Mark Carney, the Bank of England governor, has dismissed Boris Johnson's claim that Britain's exporters would avoid facing European Union tariffs after a no-deal Brexit.
Speaking on Friday, Mr Carney said tariffs would be applied “automatically” if there was no agreement with the bloc because the EU would need to follow World Trade Organisation rules. These require that all members apply the same tariffs to all of their trading partners with whom they do not have a free-trade agreement.
At the Tory leadership debate on Tuesday, Mr Johnson claimed “there will be no tariffs, there will be no quotas because what we want to do is to get a standstill in our current arrangements under Gatt 24, or whatever it happens to be, until such a time as we have negotiated the [long-term deal with the EU].”
Gatt 24 is an article in the WTO rules that dates back to its predecessor treaties, the General Agreement on Tariffs and Trade.
Mr Carney’s comments are supported by trade economists and lawyers, who have long been bemused by Brexiter arguments that the clause would allow British exports to continue to flow untaxed and without restrictions after a no-deal exit.
Most EU tariffs on industrial goods are low, but they are very high on certain agricultural products, such as lamb, and finished motor vehicles face a 10 per cent tariff.
Agreement
Mr Carney stressed that the provisions of Gatt 24 were possible only in the event of an agreement between two countries. This is, by definition, impossible in a no-deal Brexit scenario.
“Not having an agreement with the EU means that there are tariffs automatically because the Europeans have to apply the same rules to us as they apply to everyone else,” the governor pointed out.
“If they were to decide not to put in place the tariffs, they would also have to lower tariffs with the US, with Canada, with the rest of the world,” he added.
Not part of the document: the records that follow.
Ni4AlSi3 (R3); PBEsol; formation energy from the elements -0.58 eV per atom
tetragonal ordered InSb0.5P0.5 (I-42d); r²SCAN+rVV10; formation energy from the elements -0.25 eV per atom
tetragonal Gd2EuS4 (I-42d); r2SCAN; formation energy from the elements -2.38 eV per atom
orthorhombic Ga2Au3Pt (Cmc2_1); r2SCAN; formation energy from the elements -0.26 eV per atom
monazite-type YPO4; r2SCAN; formation energy from the elements -3.27 eV per atom
Na2HgGeTe4 (I-42m); HSEsol; formation energy from the elements -0.50 eV per atom
orthorhombic Cr2Nb4Si5 (Ibam); PBEsol; formation energy from the elements -0.60 eV per atom
Cs2PaF6 (P-3m1); r²SCAN+rVV10; formation energy from the elements -3.72 eV per atom
orthorhombic GaMn5 (Cmmm); r2SCAN; formation energy from the elements -0.10 eV per atom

This refers to the most favoured nation principle, requiring countries to refrain from singling out others for different trade regimes outside a formal free-trade agreement lodged with the WTO.
“The Gatt rules are clear . . . Gatt 24 applies if you have a [withdrawal] agreement, not if you’ve decided not to have an agreement, or you have been unable to come to an agreement,” Mr Carney said.
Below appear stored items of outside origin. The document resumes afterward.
DFT results

r²SCAN ΔSCF on r²SCAN+rVV10 geometries run on clean RuAl(110) surface, surface Al atom (bonded to 6 Ru and 3 Al, and to Cl of the adsorbate; level with the adsorbate-free surface's top heavy atom) beside reacted HfCl4 (split into Cl3Hf (on Al and Ru) and Cl (on Al and Ru)), coverage = 1.00/nm2 (remark: its lab check passed, but had no case like this; other products may be lower) finished: Al 2p3/2 relative binding energy (substrate line set to zero) = 0.80 eV, ΔBE_initial(Al 2p3/2) vs. substrate peak = 0.88 eV, final-state (screening) contribution to the Al 2p3/2 binding energy shift from the substrate line = -0.08 eV
PBEsol ΔSCF on r²SCAN+rVV10 geometries run on amorphous Al2O3 with a surface OH density of 7.2 nm⁻², surface Al atom (bonded to 5 O, and to O of the adsorbate; 1.9 Å below the adsorbate-free surface's top heavy atom) beside intact adsorbed acetylacetone (enol), coverage = 0.90/nm2 (remark: one small patch, and a learned potential made the glass; the surface is metastable, as it has a lower form) finished: Al 2p3/2 relative binding energy (substrate line set to zero) = 0.73 eV
RPBE ΔSCF on r²SCAN+rVV10 geometries run on bare NiAl(110), surface Al atom (bonded to 6 Ni and 2 Al, and to F and N of the adsorbate; 0.3 Å above the adsorbate-free surface's top heavy atom) beside reacted NF3 (split into N (on Al and Ni) and 3 × F (on Al)), coverage 1.08 per nm² (remark: its lab check passed, but had no case like this; other products may be lower) finished: Al 2p3/2 relative binding energy (substrate line set to zero) = 0.68 eV
r²SCAN ΔSCF on r²SCAN+rVV10 geometries run on bare Si(100), with buckled dimers (p(2×2)), Al atom (in CH3Al; bonded to C, and to 3 Si of the surface) of reacted AlHMe2 (split into CH4Al (on Si) and CH3 (on Si)), coverage 0.85 per nm² (remark: not checked against measurements; other products may be lower) finished: core-level Al 2p3/2 binding-energy shift (relative to Al bonded to H and 2 C in gaseous AlHMe2) = -1.28 eV, initial-state part of the Al 2p3/2 shift (relative to Al bonded to H and 2 C in gaseous AlHMe2) = 1.98 eV, final-state (screening) part of the Al 2p3/2 shift (relative to Al bonded to H and 2 C in gaseous AlHMe2) = -3.26 eV
PBEsol ΔSCF on r²SCAN+rVV10 geometries run on AlN(10-10) fully covered with Al-NH2 and N-H groups (one NH2 per top Al, one H per top N), Al atom (in C4H10Al; bonded to 2 C, and to 2 N of the surface) of the adsorbed product of the step N-H* + AlEt3 → N-AlEt2* + C2H6, coverage = 1.08/nm2 (remark: not checked against measurements; the product may have lower forms) finished: Al 2p3/2 core-level shift relative to Al bonded to 3 C in gas-phase AlEt3 = -1.96 eV
HSE06 ΔSCF on r²SCAN+rVV10 geometries run on (101) surface of α-cristobalite SiO2 with a single-silanol density of 4.9 nm⁻², Al atom (in AlCl; bonded to Cl, and to 2 O and Si of the surface) of reacted AlCl (turned into AlClHO (with OH from the slab, on O and Si)), coverage = 0.61/nm2 (remark: not checked against measurements; other products may be lower) finished: core-level Al 2p3/2 binding-energy shift (relative to Al bonded to Cl in gaseous aluminium monochloride) = -1.80 eV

Speaking on the BBC Today programme, Mr Carney went on to highlight that 150,000 businesses are “not fully ready” for a no-deal Brexit because their paperwork is not in order.
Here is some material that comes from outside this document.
[r²SCAN] Ba₃P₂O₆ [P1̄]: ρ_calc = 4.75 g/cc, decomposition energy (negative if stable) = 180 meV per atom, E_coh = 5.48 eV per atom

Only 40 per cent of businesses would be able to continue to export to the EU under no-deal, he said, although this had risen from 20 per cent six months ago.
The governor also said businesses have been stockpiling but warned there would only be “weeks” of emergency stocks in a no-deal scenario and business would be “reliant” on government to keep ports open.
He said: “They have done that and those stocks are sitting there and it provides a very short-term level of preparation . . . well, weeks really.”
Trade experts
The governor’s views on tariffs are supported by trade experts. Holger Hestermeyer, a reader in law at King’s College London, said that for GATT 24 to be applicable, “the main thing you need is an agreement. Literally you need a deal. Article 24 is not a no-deal option”.
Martin Howe, the chairman of Lawyers for Britain, a Brexit-supporting group of lawyers, wrote this week that article 24 could be used to avoid the imposition of tariffs, but only in circumstances where there was at least a temporary agreement between the EU and UK, which he suggested was possible.
“The UK and the EU can enter into a temporary free-trade agreement, intended to last only until the full FTA is negotiated and concluded,” he wrote.
However, such a temporary agreement in the event of no deal has been ruled out repeatedly by the EU with Cecilia Malmstrom, the EU’s trade commissioner, saying that Brexiters were “completely wrong” to assume the EU would sign a rapid temporary trade deal with the UK in the event of a rejection of the withdrawal agreement.